There are 4 comments at the moment, we would love to hear your opinion too.

  1. Watt Balderdash 12th July 2013 at 10:19 am

    What a dog’s dinner! Advisers cannot keep absorbing these ever increasing regulatory fees. Would not a product levy be fairer?

  2. I dont think theres anyone who actually now champions the current scheme, on any side.
    Even the FSA paper that came out noted that there might be reasons to change it but said that doing that was for Parliament to do, and so in the interim it would plough on regardless. Or something like that.
    So who now is picking this up in Parliament?
    Its a poor scheme with poor principles behind it and whats worse is that it wont really work in a REAL crisis. Forget KeyData, what if Equitable Life happened next week??
    We need a complete overhaul of the mechanisms AND the principles, ie perhaps people shoudl be allowed to buy products and take advice WITHOUT compensation if they wish and if it gets them a cheaper product, AND we should have product levies including an ADVICE levy, for those that do wish to include compensation.
    Someone needs to urgently do something though. WHO is responsible? What is their name?

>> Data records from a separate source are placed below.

Crystal	Symmetry	Theory	Result
Co3B	Pnma	r2SCAN meta-GGA	formation energy from the elements -0.11 eV atom⁻¹
Ba3(AsO4)2	R-3m	r²SCAN's harmonic phonons, and in part a learned potential's expansion of a structure that it relaxed and DFT didn't	zero-point renormalisation (ZPR) of the bandgap using r2SCAN phonons -666 meV; vibrational correction to the static bandgap at 300 K from r2SCAN lattice dynamics -1073 meV; band gap temperature coefficient near 300 K (r2SCAN phonons) -2.043 meV/K
LaPt2B2C	I4/mmm	r2SCAN meta-GGA	formation energy from the elements -0.72 eV atom⁻¹
Cu3ZnGa2Si5AsP12	P1	DD-r²SCANH with spin-orbit coupling	bandgap difference (lowest direct − fundamental, DD-r2SCANH) 0.04 eV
Computed values

* AlGaMn2Sn2 (P4mm): MACE-MPA-0 (machine-learned potential) bulk modulus 66 GPa
* perovskite RbMnF3 (Pm-3m), -3% biaxial strain in the (001) plane: PBE+U net moment 0.00 μB/atom
* SSeW (Pm): r²SCAN+D3(BJ)-ATM calculated band gap 1.05 eV; vs measured: SSeW (P3m1): optical gap = 1.9 eV (film, 1 layer, 0 K, photoluminescence)
* zirconium(III) nitride (P63/mmc), (0001) biaxial strain, ε∥ = +1.6%, ε⊥ = 0: WC calculated band gap 0.00 eV; vs measured: unstrained ZrN (NaCl type, Fm-3m): band gap = 0 eV (a metal, no gap)
* CuPt-ordered GaInSb2, under biaxial strain of +0.75% in the (0001) plane: PBEsol (remark: without LO-TO splitting) top optical phonon 203 cm-1
* ScGaO3 (R32): PBE density 4.885 g/cm³, mean distance to the nearest neighbour 2.016 Å, lattice constant a 5.210 Å, lattice constant c 14.11 Å, mean distance from the Sc site to its 6 nearest neighbours 2.133 Å
* hafnium titanate (P21212), under biaxial strain of -1% in the (001) plane: PBE lattice constant a 4.685 Å, lattice constant b 5.063 Å, lattice constant c 5.737 Å, density 7.087 g/cm³, mean distance to the nearest neighbour 1.958 Å, shortest distance from O to its first shell of neighbours 1.899 Å; vs measured: unstrained HfTiO4 (Pbcn): density = 7.21 g/cm³
* PtAuAg2Zn4 (Pmmm): RPBE density of states within about 0.2 eV of the Fermi level 0.287 states/eV per atom
* Fe2Co2Pd3Ni (P2/m): WC density of states within about 0.2 eV of the Fermi level 0.912 states/eV per atom, spin polarisation near the Fermi level -68.89 %, largest spin moment on one atom 2.965 μB
* CuO2Sn, two-dimensional crystal, +2% uniaxial strain along the shortest lattice vector: PBEsol (remark: doubtful) density of states within about 0.2 eV of the Fermi level 0.235 states/eV per atom, energy relative to the unstrained cell 2.322 meV/atom, uniaxial stress, positive in tension 1.097 N/m
* BaO6Ru2Sr (Imm2), under biaxial strain of +1% in the (001) plane: AM05 density of states within about 0.2 eV of the Fermi level 0.522 states/eV per atom, spin polarisation near the Fermi level -18.44 %, largest spin moment on one atom 1.176 μB
* TaNbP2 (Pc), +0.75% biaxial strain in the (001) plane: PBEsol volume 15.7 Å³/atom
* I2O5 (P21/c), +1.5% biaxial strain in the (010) plane: PBEsol mean electron mass 0.79 m_e
* Ag2AuSn (P3m1), at 8 GPa: PBEsol volume 17.6 Å³/atom
* Br4NiSn, two-dimensional crystal, using the CoNiBr4 cell parameters: WC net moment 0.32 μB/atom
* AgGaMgPt (F-43m): PET-OMAD-S (machine-learned potential) lowest optical phonon at the zone centre (negative if imaginary) 113.9 cm⁻¹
First-principles data

DD-r2SCANH predicts that beryllium monosulfide in P4$_{2}$/mnm (+1% uniaxial deformation along [001]) has a calculated minimum vertical band gap of 5.576 eV. DFT-LDA gives TaNiSi in F-43m (-1% biaxial strain in the (001) plane) an average DOS within approximately ±0.2 eV of the Fermi level of 0.720 states/eV per atom, an average v$_{F}$ of 3.910 10⁵ m/s, an E(ε) − E(0) of 2.950 meV/atom and an average in-plane stress (σ$_{xx}$ + σ$_{yy}$)/2 (tensile > 0) of -3.310 GPa.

Simulation summary

CuInBrI3 (space group P1), Al substituting for In, 1 in 5 by r2SCAN+SOC (remark: doubtful: it includes the strain energy of another functional's geometry) → energy of substitution -0.72 eV
tricopper silicide (space group C2/m), In incorporated on the Si sublattice (InSi), 1/8 substitution by DFT-LDA (remark: doubtful: it includes the strain energy of another functional's geometry) → energy of substitution 0.37 eV
chromium aluminum carbide (space group R3m), Ti incorporated on the Cr sublattice (TiCr) (site 2 of 2), 1/14 substitution by r2SCAN+rVV10 → energy of substitution -1.40 eV
Mg₃SSe₂ (space group Cc), Cl incorporated on the S sublattice (ClS), 1/6 substitution by PET-MAD-S 1.6 (machine-learned potential) → energy of substitution 0.29 eV
Se₃Te₃TiZr₂ (space group Cm), Br incorporated on the Se sublattice (BrSe) (next to 3 Zr), 1/9 substitution by rVV10 → energy of substitution -0.43 eV
YSi2 (space group P6/mmm), Ag substituting for Y, 1 in 8 by rMS-RPBEl → energy of substitution 3.41 eV
NbWMn4 (space group F-43m), Zr substituting for W, 1 in 4 by HSE (remark: doubtful) → energy of substitution -2.32 eV
Ir₂Rh₇ (space group P3̄1m), Fe incorporated on the Ir sublattice (FeIr), 1/6 substitution by r²SCAN → energy of substitution -0.15 eV
CaCoGa₄ (space group P2₁/m), Ir incorporated on the Co sublattice (IrCo), 1/4 substitution by GAM (remark: doubtful: it includes the strain energy of another functional's geometry) → energy of substitution -0.38 eV
Ca₂Cu₄Ge₄Y (space group C2/m), Hf incorporated on the Ca sublattice (HfCa), 1/6 substitution by r²SCAN → energy of substitution -0.33 eV
rhombohedral graphite (carbon), substitutional Li impurity (LiC), 1/64 substitution by r²SCAN (remark: doubtful: it includes the strain energy of another functional's geometry) → energy of substitution 6.54 eV
Al₈CoHf₂ (space group Cmmm), Pb incorporated on the Al sublattice (PbAl) (site 1 of 3), 1/24 substitution by HSE → energy of substitution 1.97 eV
chalcopyrite zinc tin arsenide, Mg incorporated on the Sn sublattice (MgSn), 1/8 substitution by r²SCAN → energy of substitution 0.40 eV
TaRuRhGa (space group I-4m2), Ge substituting for Ga, 1 in 8 by PET-OMat-S (machine-learned potential) → energy of substitution 0.52 eV
titanium mononitride, Na incorporated on the Ti sublattice (NaTi), 1/27 substitution by HSE (remark: doubtful: it includes the strain energy of another functional's geometry) → energy of substitution 3.07 eV
AuGaZn₄ (space group P4/mmm), Ge incorporated on the Ga sublattice (GeGa), 1/4 substitution by SevenNet-0 (machine-learned potential) → energy of substitution 0.39 eV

Computed values

With DFT (LDA), we obtain for rock-salt silver chloride a hole effective mass (harmonic mean over directions) of 0.579 m_0.
With mBEEF, we obtain for orthorhombic TiYNO2 [I212121, no. 24] a hole effective mass (harmonic mean over directions) of 0.883 m_0.
Calculations on monoclinic SnGa3CN3 [Pm, no. 6] with DFT-r2SCAN yield a hole effective mass (harmonic mean over directions) of 0.375 m_0.
With DFT-PBEsol, we obtain for tetragonal CdBeGeS4 [I-4, no. 82] a hole effective mass (harmonic mean over directions) of 0.455 m_0, a G_VRH of 26.16 GPa, a Hill-averaged Young's modulus of 66.74 GPa, a c11 of 74.65 GPa, a c12 of 32.69 GPa and a c13 of 41.52 GPa.
With optB88-vdW, we obtain for orthorhombic Al3GaP3N [Pmm2, no. 25] a hole effective mass (harmonic mean over directions) of 0.328 m_0.
With N12, we obtain for rhombohedral PdKCsH2 [R3m, no. 160] a hole effective mass (harmonic mean over directions) of 2.893 m_0.
Calculations on tetragonal Pb2F2ClBr [P4mm, no. 99] with AM05 yield a hole effective mass (harmonic mean over directions) of 1.193 m_0.
Calculations on hexagonal AgRbSe [P63/mmc, no. 194] with SCAN yield a hole effective mass (harmonic mean over directions) of 0.142 m_0.
With DFT (LDA), we obtain for tetragonal TlCs4Cl5 [I4, no. 79] (remark: doubtful) a hole effective mass (harmonic mean over directions) of 1.607 m_0.
With DFT (LDA), we obtain for tetragonal TcKRb2O4 [I-4, no. 82] (remark: doubtful) a hole effective mass (harmonic mean over directions) of 5.372 m_0.
With mTASK, we obtain for trigonal InGeO3 [P-31m, no. 162] a hole effective mass (harmonic mean over directions) of 0.815 m_0.
Calculations on tetragonal MgSr4Te5 [I4/mmm, no. 139] with DFT-PBEsol yield a hole effective mass (harmonic mean over directions) of 0.348 m_0, a G_VRH of 22.16 GPa, a Hill-averaged Young's modulus of 55.39 GPa, a c11 of 64.18 GPa and a c12 of 32.60 GPa.
Calculations on ZnMg3SeTe3 [Pmm2] with r2SCAN+rVV10 yield a hole effective mass (harmonic mean over directions) of 0.698 m_0.
With PBEsol+D3(BJ), we obtain for rhombohedral Li4AgNBr2 [R-3m, no. 166] a hole effective mass (harmonic mean over directions) of 0.906 m_0.
Calculations on hexagonal RhAuO2 [P63/mmc, no. 194] with r2SCAN+rVV10 yield a hole effective mass (harmonic mean over directions) of 4.100 m_0.
With DFT (LDA), we obtain for monoclinic Cd2Na2RbCsO4 [Cm, no. 8] a hole effective mass (harmonic mean over directions) of 2.105 m_0 and an E_mix (ref. CsNaCdO2 and RbNaCdO2, both C2/m) of 2.574 meV/atom.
Simulation summary

## MnAgAu₂S₄ (space group I4̄2m)
DFT (LDA) results
remark: doubtful: it includes the strain energy of another functional's geometry
heat of formation: -0.14 eV atom⁻¹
At the DFT (r2SCAN) level, PbCdO$_{3}$ (lead cadmium oxide) (Pnma, #62) shows an electrons per atom (filled shells, Pb 6s) of 0.9, a band centre from the valence band top (filled shells, Pb 6s) of -6.69 eV, an electrons per atom (filled shells, Pb 6p) of 0.9, a band centre from the valence band top (filled shells, Pb 6p) of -3.10 eV, an electrons per atom (filled shells, Cd 4d) of 9.9 and a band centre from the valence band top (filled shells, Cd 4d) of -6.11 eV.
According to DFT (r2SCAN), Ba$_{3}$NaSi$_{23}$ silicon clathrate has an absorption of a small sphere in water (400 to 700 nm) of 6.7 μm²/μm³ and an absorption of a small sphere in water (700 to 1350 nm) of 10 μm²/μm³.
According to DFT (r2SCAN), GaRhNiLaP (P4/nmm, #129) has a field gradient Vzz (La) of 6.68 ×10²¹ V/m², a field gradient's asymmetry (La) of 0.00, a quadrupole coupling size (La) of 33.3 MHz, a highest NQR line (La) of 7.14 MHz, a field gradient Vzz (Ni) of 1.60 ×10²¹ V/m² and a field gradient's asymmetry (Ni) of 0.00.
At the DFT (r2SCAN) level, CaAu$_{3}$Ga$_{2}$ intermetallic (C2/m, #12) shows a states at Fermi level with spin-orbit coupling of 0.31 per eV per atom.
At the DFT (r2SCAN) level, Ti$_{3}$Rh$_{2}$Au intermetallic (P4/mmm, #123) shows an interband ε2 (3 eV) of 17 and an interband ε2 (5 eV) of 12.
At the DFT (r2SCAN) level, YMgPd4Ga2 (P4/mmm) shows an interband ε2 (0.5 eV) of 62, an interband ε2 (0.75 eV) of 23, an interband ε2 (1 eV) of 9.7, an interband ε2 (1.25 eV) of 7.6, an interband ε2 (1.5 eV) of 9.2 and an interband ε2 (2 eV) of 10.
At the DFT (r2SCAN) level, LaHf$_{5}$ intermetallic (P$\bar{6}$2m, #189) shows a permittivity at 633 nm (ε1) of -1.0 and a permittivity at 633 nm (ε2) of 27.
According to DFT (r2SCAN), CaMg$_{2}$OsH$_{8}$ (calcium magnesium osmium hydride) (P$\bar{3}$m1, #164) has a formation energy of -0.47 eV/atom.
According to DFT (r2SCAN), YMgZr$_{2}$N (yttrium magnesium zirconium nitride) (P4/mmm, #123) has a volume of 19.9 Å³/atom.
According to DFT (r2SCAN), KNaReH$_{9}$ (potassium sodium rhenium hydride) (Pnma, #62) has a mean Bader charge (K) of 0.85 e, a mean Bader charge (Na) of 0.87 e, a mean Bader charge (Re) of 1.21 e and a mean Bader charge (H) of -0.33 e.
At the r²SCAN+SOC level, Mg$_{9}$Si$_{5}$ (magnesium silicide) (R$\bar{3}$c, #167) shows a valence spin splitting of 0.00 meV, a valence spin splitting coefficient α of 0.00 eV Å, a conduction spin splitting of 0.00 meV and a conduction spin splitting coefficient α of 0.00 eV Å.
At the DFT (r2SCAN) level, Sc$_{2}$VInN (scandium vanadium indium nitride) (P4/mmm, #123) shows a wavelength (dip in reflectance) of 450 nm and a reflectance (dip in reflectance) of 43 %.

| Compound | Space group | Case | Method | Surface energy [J/m²] |
|---|---|---|---|---|
| orthorhombic Mo2O3(100) surface | Pbcn, orthorhombic | - | r2SCAN+U | 1.47 |
| TaW2GeSi5 | P4/nmm | (001) surface | r2SCAN | 1.43 |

First-principles data

Al₃As₈B₅ in #8, -1% biaxial strain in the (010) plane by LDA → mean density of states in a window of roughly ±0.4 eV centred on EF 0.110 states/eV per atom, elastic strain energy 2.087 meV per atom, average in-plane stress (tensile positive) -2.024 GPa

Computed values

## Li2MgCl4 (#65)
PET-MAD-S 1.6+D3(BJ) (machine-learned potential) results
V/N: 18.9 Å3/atom

## MgCdTe2 (#115)
SevenNet-0 (machine-learned potential) results
V/N: 35.4 Å3/atom

## Mg2LaBiO6 (#146), R3 atomic arrangement with 62% mixed pairs
r2SCAN meta-GGA results
V/N: 12.8 Å3/atom

## Na2Li2ZrS2O2 (#12)
MACE-MPA-0 (machine-learned potential) results
V/N: 15.4 Å3/atom

## Fe6PtPd (Fm-3m), +0.5% uniaxial strain along [001]
MACE-MPA-0 (machine-learned potential) results
V/N: 13.0 Å3/atom

## AlGa3Te3Se (#8), (001)-plane biaxial strain: -1%
HSE06+D3 results
V/N: 29.1 Å3/atom

## MgLaIrGe2 (#119), +2.4% strain applied along the [001] axis
r2SCAN meta-GGA results
V/N: 19.9 Å3/atom

## Sc2Ti2BiSb (#107)
r2SCAN meta-GGA results
V/N: 21.6 Å3/atom

## V4C2AsSe (#187)
r²SCAN+rVV10 results
V/N: 11.9 Å3/atom

## hexagonal FeGe (P6/mmm), +3% uniaxial strain along [0001]
r2SCAN meta-GGA results
V/N: 15.1 Å3/atom
experiment: unstrained FeGe (P213): volume = 12.89 Å³/atom (diffraction)

## V5Pd (#12)
r²SCAN+rVV10 results
V/N: 13.3 Å3/atom

## Ta2Co2Ag (#127)
vdW-DF3-opt2 results
V/N: 14.5 Å3/atom

## C6F4I2 (#14), pressure: 2 GPa
rVV10 results
V/N: 15.6 Å3/atom
experiment: C6F4I2 (P21/c) at ambient pressure: volume = 17.39 Å³/atom (180 K, diffraction)

## Zn2AlNO2 (#36)
r2SCAN meta-GGA results
V/N: 11.3 Å3/atom

## Ti4CuAl (#123), (110)-plane biaxial strain: +1.5%
EAM (force field) results
V/N: 17.0 Å3/atom

## A15 Mo3Sn (#223)
HSE06 hybrid DFT results
V/N: 16.3 Å3/atom

## Fe4Pt3Ni (Pmmm)
DFT (PBEsol) results
V/N: 12.8 Å3/atom

## LaAuSe2 (Pc)
r2SCAN meta-GGA results
V/N: 31.6 Å3/atom

## MgIn2HfO6 (#148)
PET-MAD-S 1.6 (machine-learned potential) results
V/N: 12.4 Å3/atom

## Sn5GeSe6 (C2/m)
DFT (PBEsol) results
V/N: 25.4 Å3/atom

## SnGe2O3 (#11)
rev-vdW-DF2 results
V/N: 15.8 Å3/atom

## C3H6N6O5 (#14), pressure: 3 GPa
HSE06+D3(BJ) results
V/N: 8.6 Å3/atom
experiment: C3H6N6O5 (P21/c) at ambient pressure: volume = 9.64 Å³/atom (173 K, diffraction)

## BaAl2Mn2O8 (P-3)
SevenNet-l3i5 (machine-learned potential) results
V/N: 16.6 Å3/atom

## FeRuIr4 (#10)
r2SCAN meta-GGA results
remark: doubtful
V/N: 13.9 Å3/atom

  3. Some interesting suggestions Paul. Are you suggesting Keydata was not a crisis? And what about the fact that the banks are now paying for the fact that the scheme did rescue millions of savers.

  4. Julian Stevens 15th July 2013 at 7:23 pm

    A major contributory factor to the size of the FSCS levies is the FSA’s continuing policy of dumping onto the IFA sector the costs of mopping up in the wake of its own failures. The two most obvious examples, of course, are ArchCru and KeyData, the latter not even an intermediary by any objective measure. Resolutely oblivious to all cries of dissent, the FSA just decided unilaterally to classify it as such and there’s been nothing that anyone’s been able to challenge it, least of all being able to refer the matter to any sort of independent arbitrator.
    That aside, the whole infernal cost of regulation is rapidly becoming untenable because the regulator seems to be constitutionally incapable of finding a cost-effective way of doing ANYTHING. Example:-

    1. Client claims (but appears to be under no obligation to prove) he didn’t properly understand the nature of an investment into which he put money.

    2. Cost-effective solution: Consult (and listen to) the industry with a view to finding ways to streamline and clarify the ways in which products’ key features are communicated to clients.

    3. FSA solution: More verbiage, more paper, more expense, in the misgotten belief that what clients need is more of everything.

    4. Result: More consumer confusion and less consumer engagement.

    How can the FSA not see this? Because, as usual, there’s none so blind as those who will not see.